And then there was the thinly-disguised Janeway/Seven of NIne slash novel that barely changed the names . . . .
 
Back when I read slush at Tor, we would occasionally get submissions that were obviously STAR TREK novels with the serial numbers filed off. I still remember the one that began with the "Klargon" battle cruisers activating their "stealthing" devices. :)
:guffaw::guffaw::guffaw:

Heck, sometimes you even see that sort of thing in officially licensed works. Remember John Ford's passing mention of the Klingon television show Battlecruiser Vengeance in The Final Reflection?

Marvel Comics has featured a whole bunch of Superman expys over the years, from Wundarr the Aquarian to Gladiator of the Imperial Guard to a couple different versions of Hyperion of the Squadron Supreme. Steve Englehart co-created the Batman-esque The Shroud for Marvel a couple of years before he got to write the real Batman for DC Comics. DC had the Avengers stand-ins the Champions of Angor around the same time that Roy Thomas introduced the evil Justice League The Squadron Supreme at Marvel. They can come in handy when you want to do things that would never be allowed with the original characters.

A lot of these characters were just intended as one-time in-jokes, but comic books never let anything go. You never know when yesterday's throwaway character becomes part of tomorrow's billion dollar franchise. :)
And then there was the thinly-disguised Janeway/Seven of NIne slash novel that barely changed the names . . . .
...So does this mean that you're NOT green-lighting my Janway/36 of D series proposal? :)
 
I know that Christopher has talked a bit in the Lit Forum about how some of the ideas he originally developed as Star Trek stories have been modified for his original fiction (and possibly the reverse, too. I forget).
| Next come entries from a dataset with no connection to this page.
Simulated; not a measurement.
{"formula": "Cs3NaPb4", "space_group": "Cmcm", "property": "electronic permittivity and Born charges", "method": {"name": "HSE06 perturbation theory, with the ions held, on the structure from r²SCAN", "program": "dft", "known_error": "In our tests of HSE06 on 19 crystals without moments, the electronic permittivity was typically 2% from the measured one, and at worst 35% too low."}, "notes": ["The structure's stability wasn't tested in HSE06.", "The values leave out spin–orbit coupling."], "caution": "Some of these results are doubtful; see the notes after them.", "structure": {"cell": {"a": 7.416, "b": 17.507, "c": 11.175}, "sites": [["Cs", "4c", 0, 0.2373, 0.25], ["Cs", "8f", 0, 0.3885, 0.5548], ["Na", "4a", 0, 0, 0], ["Pb", "8f", 0, 0.1715, 0.6137], ["Pb", "8g", 0.2179, 0.9528, 0.25]], "relaxed_in": "r²SCAN", "starting_structure": "a measured one from the Crystallography Open Database"}, "values": {"electronic_permittivity": null, "refractive_index": null, "principal_refractive_indices": null, "birefringence": null, "reflectance_below_the_gap": null, "electronic_polarisability_Å3_per_formula_unit": null, "electronic_permittivity_tensor": null, "born_charges_e": null}, "ground_state": {"method": "r²SCAN", "program": "dft", "energy_above_hull_meV_per_atom": 0, "magnetic_order": "none"}, "notes_on_the_results": {"notes": ["Those differ slightly, which adds to the error of any difference between the runs, and can by itself fail a check.", "The numbers that follow are only as calculated, and are too unsure to count as results. The response to a field didn't converge with the k-points of our usual mesh, and no finer one was run.", "Electronic permittivity ε∞, with the ions held: 11.06 along a, 7.74 along b and 8.28 along c, with a mean of 9.03. Well below the gap and above the vibrations, the mean gives a refractive index of 3.005, and the birefringence is 0.544.", "Born charges in e, as means over directions: Cs1 +1.40, Cs2 +1.34 (principal values +1.11, +1.32 and +1.59), Na +0.59 (principal values −0.15, −0.14 and +2.05), Pb1 −1.12 (principal values −2.30, −0.56 and −0.49), Pb2 −1.22 (principal values −2.23, −0.86 and −0.56).", "Where the gap without exact exchange is narrow or closed, as it is here, HSE06's electronic permittivity can be far off.", "The remaining notes are on the crystal's structure and ground state.", "Spin–orbit coupling narrows the gap in r²SCAN little, if at all. In our tests on such compounds of Pb, Bi or Po, that gap was typically 20 to 30% narrower than HSE06's, which may itself be too wide."]}, "run_times": {"this_property": ["HSE06 single point (16 atoms, 18 k-points): 48 s on 16 vCPUs (Intel Xeon).", "HSE06 DFPT permittivity and Born charges with their ground state (16 atoms, 18 k-points): 32 min on 32 vCPUs (Intel Xeon).", "r²SCAN DFPT permittivity and Born charges with their ground state (16 atoms, 18 k-points): 2.8 min on 16 vCPUs (Intel Xeon).", "r²SCAN DFPT permittivity and Born charges with their ground state (16 atoms, 45 k-points, 360-point k-mesh for the density and further k-points of its own for the field's response): 8.5 min on 16 vCPUs (AMD EPYC).", "Together these used 21 vCPU-hours."]}}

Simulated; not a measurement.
{"formula": "C12H36AlCl3O6S6", "space_group": "R-3", "property": "effective masses", "method": {"name": "r²SCAN+rVV10 without spin–orbit coupling or phonons, as the bare bands' conductivity masses, averaged over each edge's carriers at 300 K", "program": "The DFT code and BoltzTraP2 26.3.1"}, "notes": ["A carrier's mass is the harmonic mean over directions.", "The distance to the next band is the least at one k-point, among the states within 0.1 eV of the edge.", "Coordinates of k are in the reciprocal axes of the conventional cell.", "The remaining notes are on the crystal's structure and ground state.", "In a crystal of molecules, the gap in r²SCAN+rVV10 was typically 35 to 45% narrower than by G₀W₀ in our tests."], "values": {"electron_mass_mₑ": 3.1, "electron_masses_by_direction_mₑ": {"in the ab plane": 3.8, "along c": 2.4}, "electron_density_of_states_mass_mₑ": 7.0, "effective_density_of_conduction_states_at_300_K_per_cm3": 4.6e+20, "conduction_bottom_at": "zone-boundary point k = (0, 0.5, 1)", "distance_to_the_next_conduction_band_eV": 0.47, "hole_mass_mₑ": 20, "hole_masses_by_direction_mₑ": {"in the ab plane": 24, "along c": 15}, "hole_density_of_states_mass_mₑ": 19, "effective_density_of_valence_states_at_300_K_per_cm3": 2e+21, "valence_top_at": "Γ", "distance_to_the_next_valence_band_eV": 0.0}, "structure": {"cell": {"a": 10.4, "c": 20.946}, "sites": [["Al", "3a", 0, 0, 0], ["H", "18f", 0.0376, 0.4147, 0.4794], ["H", "18f", 0.0449, 0.6119, 0.9597], ["H", "18f", 0.0164, 0.2052, 0.1831], ["H", "18f", 0.0198, 0.7714, 0.6803], ["H", "18f", 0.0438, 0.1871, 0.3915], ["H", "18f", 0.0381, 0.775, 0.4948], ["C", "18f", 0.0121, 0.2622, 0.3691], ["C", "18f", 0.0255, 0.2955, 0.153], ["O", "18f", 0.0327, 0.8687, 0.9491], ["S", "18f", 0.0532, 0.48, 0.7439], ["Cl", "3b", 0, 0, 0.5], ["Cl", "6c", 0, 0, 0.2502]], "relaxed_in": "r²SCAN+rVV10", "starting_structure": "a measured one from the Crystallography Open Database"}, "ground_state": {"method": "r²SCAN+rVV10", "program": "dft", "energy_above_hull_meV_per_atom": 134, "magnetic_order": "none"}, "notes_on_the_results": {"on_the_method": {"known_error": "We have no test on crystals of molecules or on bands as narrow as its electrons' and holes', whose masses depend strongly on the functional, and whose real carriers often hop as small polarons."}}, "run_times": {"this_property": ["r²SCAN+rVV10 single point with band energies, 6 runs (64 atoms, 3×3×3 k-mesh): from 5 s (bands at 1 k-point) to 52 s (bands at 320 k-points) on 16 vCPUs, summing to 2.5 min.", "BoltzTraP2, band interpolation and Boltzmann transport (64 atoms, 7 bands, 358 irreducible k-points): 7 s on 4 vCPUs (AMD EPYC).", "Together these used 41 vCPU-minutes."]}}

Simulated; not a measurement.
{"formula": "TaPtTe2", "space_group": "P2_1/c", "property": "plasma frequency and Fermi velocity", "method": {"name": "r²SCAN+rVV10", "program": "The DFT code and BoltzTraP2 26.3.1", "known_error": "In our tests on 28 metals, its plasma frequencies missed the measured ones by 13% in the median and were mostly too high, most of all in the magnets Fe and FeSn, at 1.7 and 2.6 times the measured."}, "notes": ["BoltzTraP2 interpolated the bands from 3184 irreducible k-points. The sums over the Fermi surface are at 300 K, without spin–orbit coupling. The plasma frequency is Drude's, unscreened. All electrons are taken to have one mean free path λ, which isn't calculated. Correlations that make electrons heavier are left out."], "values": {"plasma_frequency_eV": 1.75, "rms_fermi_velocity_1e5_m_per_s": 2.29, "resistivity_times_mean_free_path_1e-16_ohm_m2": 40.9, "lowest_plasma_frequency_eV": 1.48, "highest_plasma_frequency_eV": 2.03, "resistivity_times_mean_free_path_along_best_axis_1e-16_ohm_m2": 33.3, "resistivity_times_mean_free_path_along_worst_axis_1e-16_ohm_m2": 50.2}, "structure": {"cell": {"a": 8.473, "b": 6.379, "c": 8.071, "beta": 116.1}, "sites": [["Pt", "4e", 0.1226, 0.1453, 0.0554], ["Ta", "4e", 0.0244, 0.5219, 0.8184], ["Te", "4e", 0.2323, 0.7292, 0.1492], ["Te", "4e", 0.3264, 0.2329, 0.4069]], "relaxed_in": "r²SCAN+rVV10", "starting_structure": "a guess, made by putting other elements into a known structure and scaling its cell"}, "ground_state": {"method": "r²SCAN+rVV10", "program": "dft", "energy_above_hull_meV_per_atom": 126, "magnetic_order": "none"}, "notes_on_the_results": {"notes": ["The plasma frequency is 2.03 eV along b, 1.68 at 11° from the normal to the ab plane and 1.48 at 11° from a, with a root mean square of 1.75. On their own k-mesh, these sums have 0.54 states per eV and atom at the Fermi level.", "The resistivity times λ is 33.3 × 10⁻¹⁶ Ω m² along b, 42.8 at 13° from the normal to the ab plane and 50.2 at 13° from a, with a harmonic mean of 40.9."]}, "run_times": {"this_property": ["r²SCAN+rVV10 single point with band energies, 11 runs (16 atoms, 120 k-points): from 28 s (bands at 65 k-points) to 2.7 min (bands at 1,170 k-points) on 16 vCPUs, summing to 15 min.", "BoltzTraP2, band interpolation and Boltzmann transport, 4 runs (16 atoms, 5 bands): from 2 s (65 irreducible k-points) to 9 s (1,170 irreducible k-points) on 4 vCPUs (AMD EPYC), summing to 17 s.", "BoltzTraP2, band interpolation and Boltzmann transport (16 atoms, 5 bands, 3,184 irreducible k-points): 21 s on 32 vCPUs (AMD EPYC).", "Together these used 4.2 vCPU-hours."]}}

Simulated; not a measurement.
{"formula": "SrAlSi", "space_group": "P6_3/mmc", "property": "Bader charges", "method": {"name": "r²SCAN, with Bader's analysis of the density", "program": "our DFT code", "known_error": "In our tests on over 100 crystals, our DFT code's and VASP's mean charges of an element differed by 0.01 e in the median, and by about 0.3 e at most, in perchlorates, where our DFT code's match a calculation with all the electrons."}, "notes": ["A Bader charge is not an oxidation state: in a salt it's usually smaller, and in an alloy it also counts how the atoms share the space.", "Our own script averages the atoms' charges, and gives any maximum of the density on a bond between two like atoms of a non-metal or metalloid to those atoms.", "Electrons between the atoms, as in an electride, count as an atom's unless the density has a maximum there."], "structure": {"cell": {"a": 4.25, "c": 19.133}, "sites": [["Sr", "2a", 0, 0, 0], ["Sr", "2b", 0, 0, 0.25], ["Al", "4f", "1/3", "2/3", 0.1283], ["Si", "4f", "1/3", "2/3", 0.6217]], "relaxed_in": "r²SCAN", "starting_structure": "a calculated one from the Alexandria database"}, "values": {"mean_charges_e": {"Sr": 1.33, "Al": 1.14, "Si": -2.47}, "mean_basin_volumes_Å3": {"Sr": 20.4, "Al": 15.3, "Si": 39.1}}, "ground_state": {"method": "r²SCAN", "program": "our DFT code", "energy_above_hull_meV_per_atom": 0, "magnetic_order": "none"}, "run_times": {"this_property": ["Our DFT code, r²SCAN single point with Bader charges (12 atoms, 432 k-points): 18 s on 4 vCPUs (AMD EPYC)."]}}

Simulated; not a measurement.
{"formula": "Rb2MnS2", "space_group": "Ibam", "property": "orbital make-up of the electronic states", "method": {"name": "r²SCAN+rVV10, with Löwdin's projections of the states", "program": "our DFT code", "known_error": "In our tests on 61 crystals, our DFT code and VASP agreed within 0.05 eV on a centre and 1 point on a share nine times in ten, but another choice of orbitals often changes a share by 10 to 60% of itself, and typically moves a centre by 0.1 eV, or by 0.3 for an early metal's d and 0.7 for a metal's p."}, "notes": ["Our DFT code projects the states on free atoms' orbitals, made orthogonal by Löwdin's method, and our own script averages over energy, so counts and shares are approximate.", "A shell's centre is the mean energy of the middle 80% of its filled states, over all its element's atoms, and its marks are the means around their 10% and 90% points. Its count includes its share of the bonds, so a formally empty shell has one too.", "Energies are from the valence-band top, and states are counted down to −12 eV, or −17 for Rb 4p and S 3p. A shell may have gaps between its marks, so its centre is a mean and needn't be a level. Weight in a distant band can pull a mark far out, and the centre too.", "The shares of the highest filled and the lowest empty state are means over any states that are degenerate with them. Those within 0.3 eV can differ, since a flatter band nearby can outweigh that state.", "These states are calculated without spin–orbit coupling, which would split Rb 4p.", "The remaining notes are on the crystal's structure and ground state.", "Without a U, the gap in r²SCAN+rVV10 of a compound with moments on an open d shell can be several times too narrow.", "r²SCAN+rVV10 can choose the wrong magnetic order, or give one to a crystal that really has none."], "caution": "Some of these results are doubtful; see the notes after them.", "structure": {"cell": {"a": 7.072, "b": 13.127, "c": 6.184}, "sites": [["Rb", "8j", 0.1561, 0.3516, 0], ["Mn", "4a", 0, 0, 0.25], ["S", "8j", 0.1856, 0.0997, 0]], "relaxed_in": "r²SCAN+rVV10", "starting_structure": "a measured one from the Crystallography Open Database"}, "values": {"filled_shells": {"Rb 4p": {"electrons_per_atom": 6.0, "centre_eV": -11.05, "lower_mark_eV": -11.6, "upper_mark_eV": -10.8}, "Mn 3d": {"electrons_per_atom": 5.4, "centre_eV": -2.11, "lower_mark_eV": -3.3, "upper_mark_eV": -0.3}, "S 3p": {"electrons_per_atom": 5.2, "centre_eV": -2.0, "lower_mark_eV": -3.4, "upper_mark_eV": -0.4}}, "shares_within_0.3_eV_of_the_valence_band_top_percent": {"S 3p": 58, "Mn 3d": 36, "the rest": 6}, "shares_within_0.3_eV_of_the_conduction_band_bottom_percent": {"Mn 3d": 15, "S 3p": 1, "the rest": 84}, "shares_of_the_highest_filled_state_percent": {"S 3p": 63, "Mn 3d": 32, "the rest": 4}, "shares_of_the_lowest_empty_state_percent": {"Mn 3d": 1, "the rest": 99}}, "ground_state": {"method": "r²SCAN+rVV10", "program": "our DFT code", "energy_above_hull_meV_per_atom": 0, "magnetic_order": "antiferromagnetic"}, "notes_on_the_results": {"notes": ["The highest energy at which Rb 4p holds most of the states is −10.60 eV, and the next band begins 6.65 eV above that.", "The rest of the states lies in shells that aren't named, such as most elements' outer s, or in no orbital, as between the atoms. At the conduction-band bottom it is so large that the named shells are a poor description. Most metals' empty p shells aren't projected on, so their neighbours' counts and shares take in part of that weight."]}, "run_times": {"this_property": ["Our DFT code, r²SCAN+rVV10 single point with density of states (10 atoms, 5×5×5 k-mesh, 10×10×10 k-mesh for the density of states, spin-polarised): 69 s on 16 vCPUs (AMD EPYC)."]}}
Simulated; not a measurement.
{"formula": "Zr2GeSi", "space_group": "P2_1/m", "property": "plasma frequency and Fermi velocity", "method": {"name": "r²SCAN", "program": "The DFT code and BoltzTraP2 26.3.1", "known_error": "In our tests on 28 metals, its plasma frequencies missed the measured ones by 13% in the median and were mostly too high, most of all in the magnets Fe and FeSn, at 1.7 and 2.6 times the measured."}, "notes": ["BoltzTraP2 interpolated the bands from 2928 irreducible k-points. The sums over the Fermi surface are at 300 K, without spin–orbit coupling. The plasma frequency is Drude's, unscreened. All electrons are taken to have one mean free path λ, which isn't calculated. Correlations that make electrons heavier are left out."], "values": {"plasma_frequency_eV": 3.35, "rms_fermi_velocity_1e5_m_per_s": 5.79, "resistivity_times_mean_free_path_1e-16_ohm_m2": 26.7, "lowest_plasma_frequency_eV": 3.13, "highest_plasma_frequency_eV": 3.6, "resistivity_times_mean_free_path_along_best_axis_1e-16_ohm_m2": 23.9, "resistivity_times_mean_free_path_along_worst_axis_1e-16_ohm_m2": 28.9}, "structure": {"cell": {"a": 5.372, "b": 3.803, "c": 7.596, "beta": 110.54}, "sites": [["Zr", "2e", 0.2102, 0.25, 0.4246], ["Zr", "2e", 0.7228, 0.25, 0.9309], ["Ge", "2e", 0.6256, 0.25, 0.2911], ["Si", "2e", 0.1264, 0.25, 0.7912]], "relaxed_in": "r²SCAN", "starting_structure": "a calculated one from the Alexandria database"}, "ground_state": {"method": "r²SCAN", "program": "dft", "energy_above_hull_meV_per_atom": 16, "magnetic_order": "none"}, "notes_on_the_results": {"notes": ["The plasma frequency is 3.60 eV along b, 3.30 at 15° from a and 3.13 at 15° from the normal to the ab plane, with a root mean square of 3.35. On their own k-mesh, these sums have 0.23 states per eV and atom at the Fermi level.", "The resistivity times λ is 23.9 × 10⁻¹⁶ Ω m² along b, 28.1 at 5° from a and 28.9 at 5° from the normal to the ab plane, with a harmonic mean of 26.7.", "The remaining notes are on the crystal's structure and ground state.", "The crystal lies 16 meV per atom above another structure of this formula, one from OQMD in space group P2_1/m too but with its atoms arranged differently."]}, "run_times": {"this_property": ["r²SCAN single point with band energies, 8 runs (8 atoms, 320 k-points): from 7 s (bands at 158 k-points) to 23 s (bands at 1,464 k-points) on 16 vCPUs (AMD EPYC), summing to 1.9 min.", "BoltzTraP2, band interpolation and Boltzmann transport, 4 runs (8 atoms, 6 bands): from 7 s (158 irreducible k-points) to 60 s (2,928 irreducible k-points) on 4 vCPUs (AMD EPYC), summing to 85 s.", "Together these used 37 vCPU-minutes."]}}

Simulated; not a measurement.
{"formula": "LaS", "space_group": "Fm-3m", "property": "relaxed structure and ground state", "method": {"name": "vdW-DF3-opt2", "program": "VASP 6.6.1", "in_general": "The crystal is relaxed with density functional theory in VASP, a plane-wave PAW code, using vdW-DF3-opt2, a nonlocal van der Waals functional, with spin. DFT starts from a learned potential's guess (PET-MAD or PET-OMat) where that lies near the starting structure, and from the starting structure too where the guess goes far. A few collinear magnetic orders are tried wherever a moment survives, and the relaxation keeps the starting symmetry unless such an order lowers it. All this is at 0 K, for perfectly ordered crystals, without zero-point energy, spin–orbit coupling or a Hubbard U. VASP gives the energies, forces and stresses, and our own optimiser moves the atoms and the cell, with the stress corrected for the finite cutoff."}, "values": {"volume_Å3_per_atom": 24.91, "density_g_per_cm3": 5.7, "formation_energy_eV_per_atom": -2.288, "band_gap_eV": 0.0, "magnetic_order": "none"}, "structure": {"cell": {"a": 5.841}, "sites": [["La", "4a", 0, 0, 0], ["S", "4b", 0.5, 0.5, 0.5]], "relaxed_in": "vdW-DF3-opt2", "starting_structure": "a measured one from the Crystallography Open Database", "before_relaxation": {"space_group": "Fm-3m", "cell": {"a": 5.854}, "sites": [["La", "4a", 0, 0, 0], ["S", "4b", 0.5, 0.5, 0.5]]}}, "measured": ["Measured at an unlisted temperature: a = 5.854 Å (High Temperature Science 2, 398, 1970; COD 1539531). The relaxed volume is 0.7% smaller."], "notes_on_the_results": {"notes": ["Relaxed LaS: space group Fm-3m, 2 atoms in the primitive cell, 24.91 Å³ per atom, 5.70 g/cm³", "Neighbours: La has 6 S at 2.92 Å [LaS₆ octahedron]. S has 6 La at 2.92 Å.", "Formation energy: −2.288 eV per atom, from double hcp La (space group P6_3/mmc) and orthorhombic S₈ (space group Fddd).", "Magnetism: no moments. No lower state came from starting with parallel spins.", "Band gap (vdW-DF3-opt2): none, so it is a metal. The density of states at the Fermi level, averaged over about 0.1 eV, is 0.61 per eV per atom."]}, "run_times": {"this_calculation": ["VASP, vdW-DF3-opt2 single point, 3 runs (2 atoms, light settings): from 11 s (9×9×9 k-mesh) to 17 s (9×9×9 k-mesh, spin-polarised) on 16 vCPUs, summing to 42 s.", "The learned potential PET-OMat, finite-difference Hessian to precondition DFT's relaxation, 2 runs (2 atoms): 9 s each on 4 vCPUs (AMD EPYC).", "VASP, vdW-DF3-opt2 relaxation, 2 runs (2 atoms, 3 steps): 52 s (1,024 k-points) and 52 s (13×13×13 k-mesh) on 16 vCPUs (AMD EPYC).", "VASP, vdW-DF3-opt2 single point with band energies (2 atoms, 1,024 k-points, bands at 96 k-points): 23 s on 16 vCPUs (Intel Xeon).", "Together these used 46 vCPU-minutes."]}}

Some of David Gerrold's original ideas for what he wanted to do with TNG ended up going into his Star Wolf original novel series. That's a good example of a property that has some similarities with Star Trek, but goes in many directions that ST wouldn't.

And heck, you can see the TOS influence all over J. Michael Straczynski's Babylon 5, from some of the character dynamics, to the freelance writers he used, to even the name of the security chief. Of course, JMS also peppered in influences from other areas to B5, like Jungian psychology and The Lord of the Rings, which also made the resulting B5 series a lot more than a Trek knockoff. And he made a point of doing stories you'd never see on Trek, like the first season B5 story where all the station's dockworkers went on strike.
 
I know that Christopher has talked a bit in the Lit Forum about how some of the ideas he originally developed as Star Trek stories have been modified for his original fiction (and possibly the reverse, too. I forget)..

Oh, we all cannibalize our rejects. I turned a rejected VOYAGER pitch into a FARSCAPE story, and later turned a rejected FIREFLY outline into a TERMINATOR novel. (Changing Seven of Nine into Aeryn Sun was surprisingly easy.)

Waste not, want not! :)
 
Oh, we all cannibalize our rejects. I turned a rejected VOYAGER pitch into a FARSCAPE story, and later turned a rejected FIREFLY outline into a TERMINATOR novel. (Changing Seven of Nine into Aeryn Sun was surprisingly easy.)

Waste not, want not! :)
Oh, sure. I didn't mean to suggest that that habit was unique to Christopher. He was just the first example that sprung to mind because he's talked about it a fair amount.
 
Oh, we all cannibalize our rejects. I turned a rejected VOYAGER pitch into a FARSCAPE story, and later turned a rejected FIREFLY outline into a TERMINATOR novel. (Changing Seven of Nine into Aeryn Sun was surprisingly easy.)

Waste not, want not! :)
I am now more intrigued by this Farscape story.